This type of microphone will pick up sound evenly from all directions, hence the omni- prefix (they are sometimes called non-directional). For this reason, omnis should be used only when recording very close to the source. It is generally felt that omnis offer the best sound as compared to directional mics, and top omnis are often less expensive than top directional mics.
For an audience application, omnis are generally only used for fob (upfront) recordings, since they tend to pick up too much audience noise when used at too great a distance. Another common audience application is to use an omni/shotgun mix from further back in the hall. The shotguns are used to pick up the direct sound from the sound system while the omnis provide ambient information. The reasoning behind this method is to give “presence” to the mix, which would be lacking in a shotgun-only recording.
When using a spaced omni setup (several inches to several feet between mics) in quiet venues, distance is less important a factor; quality recordings can be made even far from the source. For binaural recordings (with the omnidirectional microphones mounted near your ears and the recording played back over headphones), closeness to the source is only a minor factor in achieving a quality recording.
This type of microphone is slightly more directional than omnis. Much of the sound coming from behind the microphone is not picked up. There is also a small amount of side rejection as well.
Cardioids are often used as vocal mics since they will not pick up most of the other noise onstage coming from the amps, monitors, etc. For a Dead-show-type application, proximity to the sound source is important, though not quite as critical as with omnis.
Like omnis, you will get the best results when used upfront. Some people use cardioids from further back, but audience noise becomes more of a problem the farther back you go. If you plan to use cardioids from a large distance, the best results are usually obtained when the mics are elevated as far as possible above the audience in order to minimize crowd noise on the recording. Cardioids usually work well in a small club setting and also outdoor amphi-theatres, where the crowd noise tends to be more attenuated than on indoor audience recordings due to the lack of reflective surfaces (i.e. side walls and ceilings). A cardioid which has a 20-20000 Hz frequency resonse will generally be less expensive than a comparable hypercardioid or shotgun.

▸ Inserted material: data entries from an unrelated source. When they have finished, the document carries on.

First-principles data

HSE predicts that a Ge atom occupying a Zn lattice site in zinc silicate phase II (1 in every 8 substituted) (remark: doubtful: it includes the strain energy of another functional's geometry) has a substitution energy of 2.66 eV.
HSE gives a Ca atom occupying a Mg lattice site (13-fold site) in anticotunnite magnesium silicide (1 in every 32 substituted) (remark: doubtful: it includes the strain energy of another functional's geometry) a substitution energy of -0.98 eV.
r²SCAN+D3(BJ) predicts that a Bi atom occupying a Si lattice site (site 1 of 2) in B$_3$Si in Imma (1 in every 16 substituted) has a substitution energy of 2.86 eV.
HSE gives a La atom occupying a Sr lattice site in Sr$_3$ScRhO$_6$ in R$\bar{3}$c (1 in every 12 substituted) (remark: doubtful: it includes the strain energy of another functional's geometry) a substitution energy of 0.24 eV.
GGA-PBEsol gives Ca substituting for La in La2Pt4Ga3Al in P-4m2 (1 in 8) a substitution energy of 0.49 eV.
HSE predicts that Bi substituting for Ti (site 1 of 2) in γ-Ti3O5 in C2/c (1 in 12) (remark: doubtful: the run may have ended in a false, metastable or unconverged electronic or spin state) has a substitution energy of 6.02 eV.
optB88-vdW predicts that a Bi atom occupying a Se lattice site (site 1 of 3) in Pt$_5$S$_5$Se$_3$Te$_2$ in P3m1 (1 in every 9 substituted) (remark: doubtful: it includes the strain energy of another functional's geometry) has a substitution energy of 0.46 eV.
HSE gives a Mg atom occupying a Ni lattice site in Ni$_2$In$_3$ in P$\bar{3}$m1 (1 in every 12 substituted) a substitution energy of 0.85 eV.
GGA-PBEsol gives Na substituting for Sr in SrCaGe in P31m (1 in 9) a substitution energy of 1.03 eV.
GGA-PBEsol predicts that a Nb atom occupying a Ge lattice site in thortveitite-type scandium pyrogermanate (1 in every 6 substituted) has a substitution energy of -1.39 eV.
r²SCAN+D4 gives a Bi atom occupying a Sb lattice site (site 1 of 3) in In$_5$GaP$_3$Sb$_3$ in P3m1 (1 in every 9 substituted) (remark: doubtful: it includes the strain energy of another functional's geometry) a substitution energy of 0.52 eV.
HSE predicts that a Mn atom occupying a Ti lattice site in L12 TiRh$_3$ (1 in every 8 substituted) (remark: doubtful) has a substitution energy of 2.22 eV.
vdW-DF2 gives a Li atom occupying a Zn lattice site (next to 4 Se) in HgZnSeTe in P$\bar{4}$m2 (1 in every 8 substituted) (remark: doubtful: it includes the strain energy of another functional's geometry) a substitution energy of -0.72 eV.
GGA-PBEsol predicts that an As atom occupying an O lattice site in zircon (ZrSiO$_4$) (1 in every 32 substituted) has a substitution energy of 9.07 eV.
MACE-MPA-0 (machine-learned potential) predicts that a Pb atom occupying an Ag lattice site in AgBi$_2$O$_3$F in P2$_1$/m (1 in every 4 substituted) has a substitution energy of -0.64 eV.
r²SCAN+rVV10 gives a Ni atom occupying a Ti lattice site in ZrTiTe$_4$ in P2/m (1 in every 4 substituted) a substitution energy of 2.84 eV.
BEEF-vdW predicts that an Y atom occupying a Ba lattice site in BaCu in R$\bar{3}$m (1 in every 14 substituted) (remark: doubtful: it includes the strain energy of another functional's geometry) has a substitution energy of 0.51 eV.
r²SCAN+SOC gives Se substituting for Br in Rb2PdI2Br4 in I4/mmm (1 in 16) (remark: doubtful: it includes the strain energy of another functional's geometry) a substitution energy of 1.31 eV.
MS-PBEl predicts that a Mo atom occupying a Cu lattice site in infinite-layer CaCuO$_2$ (1 in every 8 substituted) (remark: doubtful: it includes the strain energy of another functional's geometry) has a substitution energy of -0.94 eV.
BEEF-vdW gives a Mo atom occupying a Fe lattice site in MnFe in P$\bar{6}$m2 (1 in every 18 substituted) a substitution energy of 0.61 eV.
HSE gives an I atom occupying a Te lattice site (site 2 of 3) in Sc$_3$SiTe$_2$ in C2/m (1 in every 12 substituted) a substitution energy of 1.05 eV.
r²SCAN+rVV10 gives Mn substituting for V in VNi3Se4 in P-43m (1 in 4) (remark: doubtful: the cells may be in different spin or electronic states, so their differences needn't come from the stated change) a substitution energy of 0.56 eV.
r²SCAN+rVV10 gives a Ti atom occupying a Hf lattice site in c-hafnium(IV) nitride (1 in every 12 substituted) (remark: doubtful: it includes the strain energy of another functional's geometry) a substitution energy of 1.15 eV.
TPSS gives Ag substituting for Nb in C15 NbCr2 in Fd-3m (1 in 8) a substitution energy of 1.48 eV.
r²SCAN+U gives orthorhombic LaFeO3 (Imma, orthorhombic) a nearest neighbours (Fe–O) of 2.00 Å and a nearest neighbours (La–O) of 2.38 Å. r²SCAN+rVV10 predicts that triclinic Eu(H2PO4)2 (P1, triclinic) has an electron effective mass of 0.50 electron masses. r2SCAN gives tetragonal La2Ir3PdAl4 (P-4m2, tetragonal) an interband ε2 (3 eV) of 12 and an interband ε2 (5 eV) of 6.8. r2SCAN predicts that kyanite-type Al2GeO5 has a bulk modulus of 176 GPa. r2SCAN gives Ta3Cr8In (P3m1) a states at the Fermi level of 0.55 per eV per atom. r²SCAN+rVV10 predicts that monoclinic Ba2CaLaS4 (P2/m, monoclinic) has an interband ε2 (3 eV) of 0.10 and an interband ε2 (5 eV) of 4.5. r²SCAN+rVV10 gives monoclinic Tl3YBi2Te6 (C2/m, monoclinic) an energy above hull of 6 meV/atom, a cohesive energy of 3.27 eV/atom, a density of 7.53 g/cm³ and a formation energy with spin-orbit coupling of -0.567 eV/atom. r2SCAN predicts that tetragonal Ca2IrCu (P4/mmm, tetragonal) has a field gradient Vzz (Ca) of -0.40 ×10²¹ V/m², a field gradient's asymmetry (Ca) of 0.00, a quadrupole coupling size (Ca) of 0.396 MHz, a highest NQR line (Ca) of 0.085 MHz, a field gradient Vzz (Cu) of -0.16 ×10²¹ V/m² and a field gradient's asymmetry (Cu) of 0.00. r²SCAN+rVV10 shifted to the HSE06 gap predicts that Na3RuCl7 (Cm) has a refractive index at 589 nm (at 12° from a) of 1.64, a refractive index at 589 nm (along b) of 1.75 and a refractive index at 589 nm (at 17° from c) of 1.91. r2SCAN predicts that pyrochlore Hg2Ru2O7 has a magnetic moment of 0.0 μB per atom. r2SCAN gives rhombohedral Ba2Pd5Au12 (R-3m, rhombohedral) a nearest neighbours (Pd–Au) of 2.73 Å, a nearest neighbours (Pd–Pd) of 2.73 Å and a nearest neighbours (Ba–Pd) of 3.29 Å. r²SCAN+U gives monoclinic PbNi3(P2O7)2 (P2_1/c, monoclinic) an electron mass (along b) of 25 m_e and an electron mass (along a) of 40 m_e. r²SCAN shifted to the HSE06 gap gives orthorhombic LaAuO2 (Immm, orthorhombic) a refractive index at 589 nm (along a) of 2.32, a refractive index at 589 nm (along b) of 2.71 and a refractive index at 589 nm (along c) of 2.37. r2SCAN predicts that Co3RhGa4 (Pmmm) has a mean Bader charge (Co) of -0.29 e, a mean Bader charge (Rh) of -0.79 e and a mean Bader charge (Ga) of 0.41 e. r2SCAN predicts that tetragonal Sr2In7Si (P-4m2, tetragonal) has a permittivity at 633 nm (ε1) of -0.22 and a permittivity at 633 nm (ε2) of 23. r2SCAN predicts that orthorhombic Lu2Mo3Si4 (Pnma, orthorhombic) has a states at the Fermi level per eV per atom of its element (Lu 5d) of 0.18, a states at the Fermi level per eV per atom of its element (Lu 4f) of 0.002, a states at the Fermi level per eV per atom of its element (Mo 4d) of 0.49 and a states at the Fermi level per eV per atom of its element (Si 3p) of 0.052. r2SCAN gives Zr3FeAl3Sn2 (P-62m) a bulk modulus of 108 GPa. r²SCAN+rVV10 shifted to the HSE06 gap predicts that monoclinic K3GeTe3 (C2/c, monoclinic) has a refractive index at 589 nm (along b) of 2.66, a refractive index at 589 nm (at 17° from c) of 2.89 and a refractive index at 589 nm (at 22° from a) of 3.09. HSE06 gives Cs3LaTm2Te6 (C2/m) (remark: 4f levels left out) a calculated least direct gap of 2.57 eV, a calculated band gap with spin-orbit coupling of 1.74 eV and a calculated least direct gap with spin-orbit coupling of 2.44 eV. r2SCAN predicts that tetragonal SrMgRh (P4/nmm, tetragonal) has a reflectance (450 nm) of 51 %, a reflectance (550 nm) of 57 %, a reflectance (633 nm) of 55 % and a reflectance (650 nm) of 55 %. r2SCAN gives orthorhombic CaMg6 (Pnma, orthorhombic) a mean Bader basin volume (Ca) of 17.9 Å³ and a mean Bader basin volume (Mg) of 20.2 Å³. r2SCAN gives Ca2GdTaO6 (Pc) an energy above hull of 4 meV/atom, a cohesive energy of 6.75 eV/atom, a density of 6.49 g/cm³ and a formation energy with spin-orbit coupling of -3.432 eV/atom. r2SCAN predicts that Y5GaS4 (I4/m) has a resistivity times mean free path along worst axis of 25.3 ×10⁻¹⁶ Ω m². r²SCAN+rVV10 predicts that InGaSe3 (Cc) has a shear modulus of 18.3 GPa, a Young's modulus of 46.6 GPa, a Poisson ratio of 0.27, a density of 5.23 g/cm³, a hydrostatic bulk modulus of 33.5 GPa and a universal anisotropy index of 1.4.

Q: What does LDA give for Ca2Ir3As4 in No. 99?
A: The formation energy is -0.7 eV/atom.

Q: What does LDA give for CdZnSnO4 in No. 10 (remark: doubtful: it includes the strain energy of another functional's geometry)?
A: The formation energy is -1.7 eV/atom.

Q: What does SevenNet-0 (machine-learned potential) give for Ti4CoAu in P4/mmm?
A: The formation energy is -0.4 eV/atom.

Q: What does LAK give for Ti2PtNiSi2 in No. 160?
A: The formation energy is -0.8 eV/atom.

Task: estimate the LDA result for Cd5SSe4 in No. 87 (remark: doubtful: it includes the strain energy of another functional's geometry).
Answer: formation energy -0.5 eV/atom

Q: What does PET-OMat-S (machine-learned potential) give for Pb3ZnSeTe3 in No. 156?
A: The formation energy is -0.3 eV/atom.

Task: estimate the HSE06 result for YPd2Ge2 in P4/nmm.
Answer: formation energy -0.9 eV/atom

Task: estimate the vdW-DF2 result for CSe2 (carbon diselenide) in No. 164.
Answer: formation energy 1.5 eV/atom

Task: estimate the r2SCAN result for MgCd5Se6 in P-62m.
Answer: formation energy -0.8 eV/atom

Q: What does r2SCAN give for Mn3Au4In in No. 139 (remark: not the ground state; doubtful: it includes the strain energy of another functional's geometry)?
A: The formation energy is -0.3 eV/atom.

Q: What does PET-OMat-S (machine-learned potential) give for Ag2Li2TiS4 in I-42m?
A: The formation energy is -0.9 eV/atom.

Task: estimate the SevenNet-0 (machine-learned potential) result for DyGaH4F2 in No. 139.
Answer: formation energy -1.1 eV/atom

Q: What does rev-vdW-DF2 give for Ni2Al3 in No. 139?
A: The formation energy is -0.5 eV/atom.
When Ni2Al3 (hexagonal, P-3m1) is measured, the formation enthalpy is -282.4 kJ/mol (298 K).

Task: estimate the PET-OMat-S (machine-learned potential) result for HfNbTe4 in P-3m1 (remark: doubtful: it includes the strain energy of another functional's geometry).
Answer: formation energy -0.6 eV/atom

Task: estimate the HSE06 result for Ag2UF6 in No. 189.
Answer: formation energy -2.8 eV/atom

Task: estimate the r2SCAN result for Au6In2Sb in C2/m (remark: doubtful: it relaxed to a cell whose proportions differ from the given one's by over 8%).
Answer: formation energy -0.1 eV/atom

Q: What does PBEsol give for Ti3Au2In in No. 123?
A: The formation energy is -0.3 eV/atom.

Q: What does SevenNet-0 (machine-learned potential) give for Ba2YAgO4 in No. 123?
A: The formation energy is -2.4 eV/atom.

Task: estimate the PBEsol result for ZnCdTe2 in No. 160.
Answer: formation energy -0.4 eV/atom

Task: estimate the SevenNet-0 (machine-learned potential) result for Sn3CoNi12 in No. 123.
Answer: formation energy -0.1 eV/atom

Task: estimate the r2SCAN result for Ca4P2BrCl in No. 82.
Answer: formation energy -1.6 eV/atom

Q: What does HSE06 give for Pd4Ag3Al in No. 139?
A: The formation energy is -0.4 eV/atom.

Task: estimate the r2SCAN result for Pd4Ag2AlZn in P4/mmm.
Answer: formation energy -0.5 eV/atom

Q: What does PBEsol give for Pb2RuTaO6 in P4/mmm?
A: The formation energy is -1.7 eV/atom.

Q: What does r2SCAN give for CaCrIrGe2 in No. 119?
A: The formation energy is -0.6 eV/atom.

Task: estimate the r2SCAN result for SbInF6 in No. 148.
Answer: formation energy -2.6 eV/atom

Q: What does r2SCAN give for Ga8NAs4Sb3 in No. 160?
A: The formation energy is -0.2 eV/atom.

Q: What does r2SCAN give for BaSiSb2O8 in No. 12?
A: The formation energy is -2.1 eV/atom.

Q: What does rVV10 give for In4SeS in No. 164?
A: The formation energy is -0.4 eV/atom.

Task: estimate the r2SCAN-L result for Sn4Se5S in No. 12 (remark: doubtful: it includes the strain energy of another functional's geometry).
Answer: formation energy -0.4 eV/atom

Q: What does SevenNet-l3i5 (machine-learned potential) give for Nb2Co4Al3 in No. 164?
A: The formation energy is -0.5 eV/atom.

Task: estimate the SCAN result for LiTaO2 in No. 156 (P3m1 order with 25% unlike pairs) (remark: doubtful: it includes the strain energy of another functional's geometry).
Answer: formation energy -2.0 eV/atom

Calculated properties

Calculations on the gas-phase reaction SnCl2(NH2Me) → SnCl2 + MeNH2 with a collision-limit estimate on ωB97M-V//PBE0-D3(BJ) (remark: not checked against measurements) yield a log10(k∞,max/s⁻¹) at 200 °C of 6.3, a log10(k∞,max/s⁻¹) at 300 °C of 8.3 and a log10(k∞,max/s⁻¹) at 400 °C of 9.7.
Calculations on the gas-phase reaction TeH(NHMe) → TeH + NHMe with a collision-limit estimate on PBE0-D3(BJ) (remark: not checked against measurements; spin-orbit coupling is treated only roughly) yield a log10(k∞,max/s⁻¹) at 200 °C of -2.5, a log10(k∞,max/s⁻¹) at 300 °C of 1.0 and a log10(k∞,max/s⁻¹) at 400 °C of 3.4.
Calculations on the gas-phase reaction Ga(OAc) → Ga + OAc with a collision-limit estimate on ωB97M(2)//PBE0-D3(BJ) (remark: not checked against measurements) yield a log10(k∞,max/s⁻¹) at 200 °C of -34.4, a log10(k∞,max/s⁻¹) at 300 °C of -25.5 and a log10(k∞,max/s⁻¹) at 400 °C of -19.3.
With a collision-limit estimate on PBE0-D3(BJ), we obtain for the gas-phase reaction GeF4(OMe2) → GeF4 + Me2O (remark: not checked against measurements; at the collision or kT/h limit) a log10(k∞,max/s⁻¹) at 200 °C of 13.0.
Calculations on the gas-phase reaction Nb(iPr)F4 → NbF4 + iPr with a collision-limit estimate on CCSD(T)//PBE0-D3(BJ) (remark: not checked against measurements) yield a log10(k∞,max/s⁻¹) at 200 °C of -4.5, a log10(k∞,max/s⁻¹) at 300 °C of -0.3 and a log10(k∞,max/s⁻¹) at 400 °C of 2.6.
Calculations on the gas-phase reaction SnMe(OH)3 → SnMe(OH)2 + OH with a collision-limit estimate on r²SCAN-D4//PBE0-D3(BJ) (remark: not checked against measurements) yield a log10(k∞,max/s⁻¹) at 200 °C of -22.1, a log10(k∞,max/s⁻¹) at 300 °C of -15.0 and a log10(k∞,max/s⁻¹) at 400 °C of -10.1.
Calculations on the gas-phase reaction Zr(NMe2)3(OSiH3) → Zr(NMe2)2(OSiH3) + NMe2 with a collision-limit estimate on r²SCAN-D4//PBE0-D3(BJ) (remark: not checked against measurements) yield a log10(k∞,max/s⁻¹) at 200 °C of -17.8, a log10(k∞,max/s⁻¹) at 300 °C of -11.2 and a log10(k∞,max/s⁻¹) at 400 °C of -6.6.
With a collision-limit estimate on PBE0-D3(BJ), we obtain for the gas-phase reaction AlMe2(CF3) → AlMe2 + CF3 (remark: not checked against measurements) a log10(k∞,max/s⁻¹) at 200 °C of -17.4, a log10(k∞,max/s⁻¹) at 300 °C of -11.2 and a log10(k∞,max/s⁻¹) at 400 °C of -6.9.
Calculations on the gas-phase reaction MoCl4(NMe2) → MoCl3(NMe2) + Cl with a collision-limit estimate on r²SCAN-D4//PBE0-D3(BJ) (remark: not checked against measurements) yield a log10(k∞,max/s⁻¹) at 200 °C of -11.1, a log10(k∞,max/s⁻¹) at 300 °C of -6.2 and a log10(k∞,max/s⁻¹) at 400 °C of -2.8.
With a collision-limit estimate on ωB97M(2)//PBE0-D3(BJ), we obtain for the gas-phase reaction TiCl(NMe2)3 → TiCl(NMe2)2 + NMe2 (remark: not checked against measurements) a log10(k∞,max/s⁻¹) at 200 °C of -17.5, a log10(k∞,max/s⁻¹) at 300 °C of -10.8 and a log10(k∞,max/s⁻¹) at 400 °C of -6.2.
With a collision-limit estimate on PBE0-D3(BJ), we obtain for the gas-phase reaction ZnBr → Zn + Br (remark: not checked against measurements) a log10(k∞,max/s⁻¹) at 200 °C of -5.0, a log10(k∞,max/s⁻¹) at 300 °C of -1.7 and a log10(k∞,max/s⁻¹) at 400 °C of 0.6.
With a collision-limit estimate on ωB97M(2)//PBE0-D3(BJ), we obtain for the gas-phase reaction Mo(OiPr)5 → Mo(OiPr)4 + OiPr (remark: not checked against measurements; a ground state's spin is unsure) a log10(k∞,max/s⁻¹) at 200 °C of -15.7, a log10(k∞,max/s⁻¹) at 300 °C of -9.4 and a log10(k∞,max/s⁻¹) at 400 °C of -4.9.
Calculations on the gas-phase reaction ZnMe(SH) → ZnMe + SH with a collision-limit estimate on PBE0-D3(BJ) (remark: not checked against measurements) yield a log10(k∞,max/s⁻¹) at 200 °C of -22.8, a log10(k∞,max/s⁻¹) at 300 °C of -15.9 and a log10(k∞,max/s⁻¹) at 400 °C of -11.1.
Calculations on the gas-phase reaction AlMe2Cl → AlMe2 + Cl with a collision-limit estimate on ωB97M(2)//PBE0-D3(BJ) (remark: not checked against measurements) yield a log10(k∞,max/s⁻¹) at 200 °C of -40.2, a log10(k∞,max/s⁻¹) at 300 °C of -30.3 and a log10(k∞,max/s⁻¹) at 400 °C of -23.3.
With a collision-limit estimate on ωB97M(2)//PBE0-D3(BJ), we obtain for the gas-phase reaction BiMe2(NH2) → BiMe2 + NH2 (remark: not checked against measurements) a log10(k∞,max/s⁻¹) at 200 °C of -8.8, a log10(k∞,max/s⁻¹) at 300 °C of -4.2 and a log10(k∞,max/s⁻¹) at 400 °C of -1.1.
Calculations on the gas-phase reaction [Lu(OH)3]2 → 2 Lu(OH)3 with a collision-limit estimate on PBE0-D3(BJ) (remark: not checked against measurements) yield a log10(k∞,max/s⁻¹) at 200 °C of -12.8, a log10(k∞,max/s⁻¹) at 300 °C of -7.3 and a log10(k∞,max/s⁻¹) at 400 °C of -3.5.
Calculations on the gas-phase reaction Mg(nacnac)2 → Mg(nacnac) + nacnac (nacnac: N,N'-dimethyl-2,4-pentanediiminato) with a collision-limit estimate on r²SCAN-D4//PBE0-D3(BJ) (remark: not checked against measurements) yield a log10(k∞,max/s⁻¹) at 200 °C of -27.8, a log10(k∞,max/s⁻¹) at 300 °C of -19.2 and a log10(k∞,max/s⁻¹) at 400 °C of -13.1.
Calculations on the gas-phase reaction [AlCl2(OtBu)]2 → 2 AlCl2(OtBu) with a collision-limit estimate on PBE0-D3(BJ) (remark: not checked against measurements) yield a log10(k∞,max/s⁻¹) at 200 °C of -13.2, a log10(k∞,max/s⁻¹) at 300 °C of -7.2 and a log10(k∞,max/s⁻¹) at 400 °C of -3.0.
Calculations on the gas-phase reaction GaMe2(NEt2) → GaMe(NEt2) + Me with a collision-limit estimate on ωB97M-V//PBE0-D3(BJ) (remark: not checked against measurements) yield a log10(k∞,max/s⁻¹) at 200 °C of -17.2, a log10(k∞,max/s⁻¹) at 300 °C of -10.9 and a log10(k∞,max/s⁻¹) at 400 °C of -6.5.
With a collision-limit estimate on ωB97M-V//PBE0-D3(BJ), we obtain for the gas-phase reaction TiCl3(NHEt) → TiCl3 + NHEt (remark: not checked against measurements; unsure, as CCSD(T) disagrees) a log10(k∞,max/s⁻¹) at 200 °C of -14.0, a log10(k∞,max/s⁻¹) at 300 °C of -8.3 and a log10(k∞,max/s⁻¹) at 400 °C of -4.2.
With a collision-limit estimate on PBE0-D3(BJ), we obtain for the gas-phase reaction RhCp(CO)(SMe2) → RhCp(SMe2) + CO (remark: not checked against measurements; a ground state's spin is unsure) a log10(k∞,max/s⁻¹) at 200 °C of -7.2, a log10(k∞,max/s⁻¹) at 300 °C of -2.6 and a log10(k∞,max/s⁻¹) at 400 °C of 0.7.
With a collision-limit estimate on r²SCAN-D4//PBE0-D3(BJ), we obtain for the gas-phase reaction Rh(allyl)(chd) → Rh(chd) + allyl (chd: 1,3-cyclohexadiene) (remark: not checked against measurements; a structure keeps a stray imaginary mode) a log10(k∞,max/s⁻¹) at 200 °C of -17.4, a log10(k∞,max/s⁻¹) at 300 °C of -10.8 and a log10(k∞,max/s⁻¹) at 400 °C of -6.2.
Calculations on the gas-phase reaction SeMe(OEt) → SeMe + OEt with a collision-limit estimate on ωB97M(2)//PBE0-D3(BJ) (remark: not checked against measurements) yield a log10(k∞,max/s⁻¹) at 200 °C of -6.5, a log10(k∞,max/s⁻¹) at 300 °C of -2.1 and a log10(k∞,max/s⁻¹) at 400 °C of 1.0.
Calculations on the gas-phase reaction ZnMe(OSiH3) → Zn(OSiH3) + Me with a collision-limit estimate on r²SCAN-D4//PBE0-D3(BJ) (remark: not checked against measurements) yield a log10(k∞,max/s⁻¹) at 200 °C of -15.7, a log10(k∞,max/s⁻¹) at 300 °C of -9.9 and a log10(k∞,max/s⁻¹) at 400 °C of -5.8.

This type of microphone is more directional than standard cardioids but less directional than shotguns. Hypercardioids are *not* shotguns. They can be thought of as “short shotguns.” They have more side rejection than cardioids but not as much as shotguns. Excellent results can be obtained from far back as well as upfront. They also work quite well in small clubs. Hypercardioids are generally the least common of the polar patterns and you can expect to pay a tidy sum for a good pair.
This type of microphone is the most directional of the four. Shotguns have the most side rejection and thus are well suited for recording at a large distance. Shotguns are the microphone of choice in the tapers’ section at Grateful Dead shows. Shotguns tend to have a number of drawbacks, however. The less expensive shotguns will not have very good frequency response, especially in the lower octaves. For this reason, lower-end shotguns are often described as “tinny” or “hollow” sounding. Also, the drastic side rejection of a shotgun often results in recordings with a lack of “presence.” Expect to pay a fairly large sum to get a shotgun with 20-20000 Hz performance. Because of their large size, shotguns are not usually used upfront. Directionality is useful for increasing the ratio of direct sound (from the stage and P.A. system) to reverberant and ambient sound (from the rest of the room). This becomes more critical as the distance from mic to stage is increased. Generally, one must pay more money for a shotgun in order to get as good sonic characteristics versus a less directional mic.
In contrast to omni’s and cardiods, microphone placement is very critical with shotgun capsules, which some believe is more often the reason behind the “tinny, hollow” sound than the technical qualities of the microphones themselves. These mics are very directional, and you really have to consider the fact that they are recording where you point them — unlike omnis which record the sound where they are located.